For those efforts alone, Ted Stevens deserves a pardon.

In exchange for the pardon, let's get his goddam name off of all those public facilities, and pass an Alaska law to never, ever name a public facility after a living person.

image by Dennis Zaki - Lisa and Ted whooping it up, after they thought he'd won the November election.

7 comments:

Anonymous said...

Ted might of done "some good stuff" but to Pardon him, would lead a dangerous precedent, no punishment for political corruption, which You in Alaska have another person there currently thinking herself "untouchable" "unimpeachable" "above the law"...No Ted did wrong, he KNEW he was breaking the law, even said, maybe he would only have to spend "a little jail time"...
No pardon, and lets get the Feds on Gov. Grifter....!

Anonymous said...

That's BULLSHIT Phil and you ought to know better!

Ted is NOT above the law. His crimes in fisheries are still being investigated. His crimes connecting him to Ben are yet to be disclosed. I don't care what the man has done-that isn't the point of the law.

Furthermore, Ted voted for the USA PATRIOT ACT-TWICE, The 2006 Military Commissions ACT and FISA! His crimes against the only thing he swore to protect are probably among his worst offenses.

Considering those votes do you still think he deserves a pardon?

And don't tell me everyone else trashed the Constitution too. We are only responsible for the the 3 criminals representing Alaska...

Anonymous said...

To call this nation a nation of laws, and then call for ignoring that this is a nation on laws is nothing but an Orwellian nightmare.

....you ought to be ashamed, Munger, asking that Ted's crimes be pardoned.

Like you'd ask that the serial rapist be pardoned because at some time he's thrown a few pennies into the Christmas kettle.

....and you have the gall to call yourself progressive? That's despicable.

clark said...

throw the book at him, let some charitable judge commute his sentence to home confinement.
and leave all the names as they are. it will serve to constantly remind us about the dangers of blind allegiance and our state culture of corruption.

Philip Munger said...

Hey, gang - it IS a free country.

If he had been tried and convicted on his more substantive crimes - like ruining our coastal fisheries, like selling out the telecommunications industry, like illegally enriching family members beyond the sleazy Veco connection - I wouldn't be on board for the pardon. But he wasn't. He was convicted of falsifying records, which he did.

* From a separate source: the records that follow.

Br 0.056 0.761 0.283
Br 0.144 0.231 0.512
Br 0.854 0.121 0.330
Br 0.066 0.998 0.165
Br 0.524 0.240 0.501
Br 0.035 0.831 0.672
Br 0.428 0.056 0.299
Br 0.377 0.507 0.514
Ba has 8 to 10 Br at 3.13–3.70 Å; Mg has 5 Br at 2.51–3.00 Å; Zn has 4 Br at 2.39–2.46 Å; Fe has 5 Br at 2.41–2.56 Å; Ag has 4 Br at 2.70–2.75 Å.
Volume 31.29 Å³/atom. Energy +4.6 meV/atom.
By those neighbours, the Ba polyhedra share corners, edges and faces with one another and form a three-dimensional network; no two Mg share an anion; no two Zn share an anion; no two Fe share an anion; no two Ag share an anion. All the bonds between cations and anions together form a three-dimensional network.

S27, at +4.6 meV/atom, seen along a (left) and along b (right), with its conventional cell outlined. Polyhedra are drawn round Mg, Zn, Fe and Ag, and the bonds of Ba are left out.

S32, with 27 atoms in the cell that was calculated:
P1; a 9.730, b 9.763, c 9.958, α 78.6, β 87.7, γ 65.1
Ba 0.283 0.453 0.192
Ba 0.393 0.176 0.697
Ba 0.761 0.450 0.860
Ba 0.585 0.836 0.237
Ba 0.848 0.197 0.369
Mg 0.003 0.585 0.505
Zn 0.147 0.128 0.059
Fe 0.211 0.693 0.714
Ag 0.820 0.968 0.882
Br 0.963 0.855 0.575
Br 0.112 0.764 0.934
Br 0.083 0.135 0.831
Br 0.388 0.158 0.036
Br 0.427 0.475 0.856
Br 0.580 0.520 0.194
Br 0.201 0.932 0.256
Br 0.334 0.856 0.632
Br 0.538 0.122 0.394
Br 0.712 0.219 0.673
Br 0.730 0.608 0.534
Br 0.081 0.492 0.766
Br 0.640 0.820 0.899
Br 0.950 0.715 0.253
Br 0.772 0.141 0.078
Br 0.115 0.299 0.463
Br 0.989 0.378 0.117
Br 0.306 0.541 0.501
Ba has 7 to 10 Br at 3.16–3.75 Å; Mg has 6 Br at 2.54–2.79 Å; Zn has 4 Br at 2.35–2.48 Å; Fe has 6 Br at 2.37–2.74 Å; Ag has 4 Br at 2.68–2.73 Å.
Volume 31.12 Å³/atom. Energy +4.9 meV/atom.
By those neighbours, the Ba polyhedra share corners, edges and faces with one another and form a three-dimensional network; no two Mg share an anion; no two Zn share an anion; no two Fe share an anion; no two Ag share an anion. All the bonds between cations and anions together form a three-dimensional network.

S32, at +4.9 meV/atom, seen along a (left) and along c (right), with its conventional cell outlined. Polyhedra are drawn round Mg, Zn, Fe and Ag, and the bonds of Ba are left out.

S58, with 27 atoms in the cell that was calculated:
P1; a 9.294, b 9.451, c 9.990, α 99.1, β 93.5, γ 104.2
Ba 0.801 0.215 0.019
Ba 0.192 0.382 0.434
Ba 0.706 0.552 0.629
Ba 0.956 0.781 0.231
Ba 0.402 0.613 0.044
Mg 0.570 0.072 0.351
Zn 0.884 0.065 0.647
Fe 0.283 0.066 0.973
Ag 0.323 0.835 0.585
Br 0.664 0.913 0.508
Br 0.027 0.660 0.519
Br 0.164 0.802 0.950
Br 0.894 0.320 0.731
Br 0.387 0.601 0.707
Br 0.082 0.051 0.510
Br 0.815 0.283 0.357
Br 0.858 0.920 0.825
Br 0.083 0.492 0.152
Br 0.321 0.860 0.313
Br 0.671 0.910 0.144
Br 0.470 0.236 0.535
Br 0.512 0.551 0.337
Br 0.715 0.535 0.975
Br 0.232 0.258 0.868
Br 0.477 0.203 0.150
Br 0.091 0.108 0.154
Br 0.470 0.017 0.818
Ba has 8 or 9 Br at 3.20–3.78 Å; Mg has 6 Br at 2.58–2.73 Å; Zn has 4 Br at 2.37–2.41 Å; Fe has 5 Br at 2.36–2.67 Å; Ag has 5 Br at 2.73–3.24 Å.
Volume 30.94 Å³/atom. Energy +6.4 meV/atom.
By those neighbours, the Ba polyhedra share corners, edges and faces with one another and form a three-dimensional network; no two Mg share an anion; no two Zn share an anion; no two Fe share an anion; no two Ag share an anion. All the bonds between cations and anions together form a three-dimensional network.

S58, at +6.4 meV/atom, seen along a (left) and along b (right), with its conventional cell outlined. Polyhedra are drawn round Mg, Zn, Fe and Ag, and the bonds of Ba are left out.

S193, with 27 atoms in the cell that was calculated:
P1; a 8.707, b 9.824, c 10.245, α 94.8, β 92.4, γ 91.4
Ba 0.264 0.095 0.139
Ba 0.900 0.603 0.292
Ba 0.992 0.395 0.780
Ba 0.768 0.847 0.775
Ba 0.400 0.614 0.034
Mg 0.403 0.142 0.682
Zn 0.177 0.768 0.607
Fe 0.735 0.139 0.207
Ag 0.481 0.444 0.505
Br 0.890 0.268 0.365
Br 0.325 0.204 0.451
Br 0.963 0.883 0.512
Br 0.114 0.721 0.831
Br 0.768 0.602 0.982
Br 0.121 0.400 0.089
Br 0.541 0.609 0.315
Br 0.756 0.554 0.607
Br 0.600 0.974 0.305
Br 0.698 0.161 0.717
Br 0.484 0.912 0.955
Br 0.898 0.031 0.052
Br 0.175 0.797 0.210
Br 0.425 0.876 0.595
Br 0.165 0.538 0.504
Br 0.381 0.405 0.775
Br 0.158 0.100 0.805
Br 0.571 0.282 0.094
Ba has 8 Br at 3.09–3.70 Å; Mg has 5 Br at 2.56–2.71 Å; Zn has 4 Br at 2.40–2.46 Å; Fe has 4 Br at 2.29–2.38 Å; Ag has 5 Br at 2.69–2.99 Å.
Volume 32.30 Å³/atom. Energy +11.0 meV/atom.
By those neighbours, the Ba polyhedra share corners, edges and faces with one another and form a three-dimensional network; no two Mg share an anion; no two Zn share an anion; no two Fe share an anion; no two Ag share an anion. All the bonds between cations and anions together form a three-dimensional network.

S193, at +11.0 meV/atom, seen along a (left) and along b (right), with its conventional cell outlined. Polyhedra are drawn round Mg, Zn, Fe and Ag, and the bonds of Ba are left out.

The lowest state's formation energy from the elements is -1.852 eV per atom. It lies at +36.9 meV/atom against the lowest mixture of the competing phases that were tried. At 0 K in this potential, Ba5MgZnFeAgBr18 is unstable against decomposition into FeBr3, AgBr, BaBr2, BaZnBr4 and MgBr2. In this potential, at 100, 200, 300, 450 and 600 K Ba5MgZnFeAgBr18 is unstable, and would split into AgBr, BaBr2, BaFe2Br8, BaZnBr4 and MgBr2; at 750 K it is unstable, and would split into AgBr, BaBr2, BaZnBr4, MgBr2 and Fe2Br6 gas; at 900 K it is unstable, and would split into AgBr, BaBr2, MgBr2, Fe2Br6 gas and ZnBr2 gas.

I also think he should be put in charge of the work crews that remove his name from the Airport, the Auke Bay Fisheries center, and any other public place named after him.

clark said...

to channel rumsfeld for a moment [egad!]... we went to trial with the justice system we had, not the one we wished we had.

Anonymous said...

For all Ted did to enable the weapons producers and the weapons proliferation, especially weapons to Isreal, those phosphorous victims you're highlighting probably owe their plight directly to actions Ted took.

And you're so inconsistent, you would pardon the man who enabled those kinds of acts all over the world.

LIke I said, shame on you, Munger, you don't get to pick and choose when to apply various levels of morality. There's either right, or there's wrong.

Ted has blood on his hands far beyond the one single case that was made to bring him down.

Just like Al Capone, he was busted for one crime, that doesn't erase the fact that he was guilty of far too many more crimes and guilty of far worse crimes.

Ted get's no pass, he stands as he is, and you'd compromise and accept that. You just chose to stand by his other crimes.

The blood on Ted's hands is now on yours.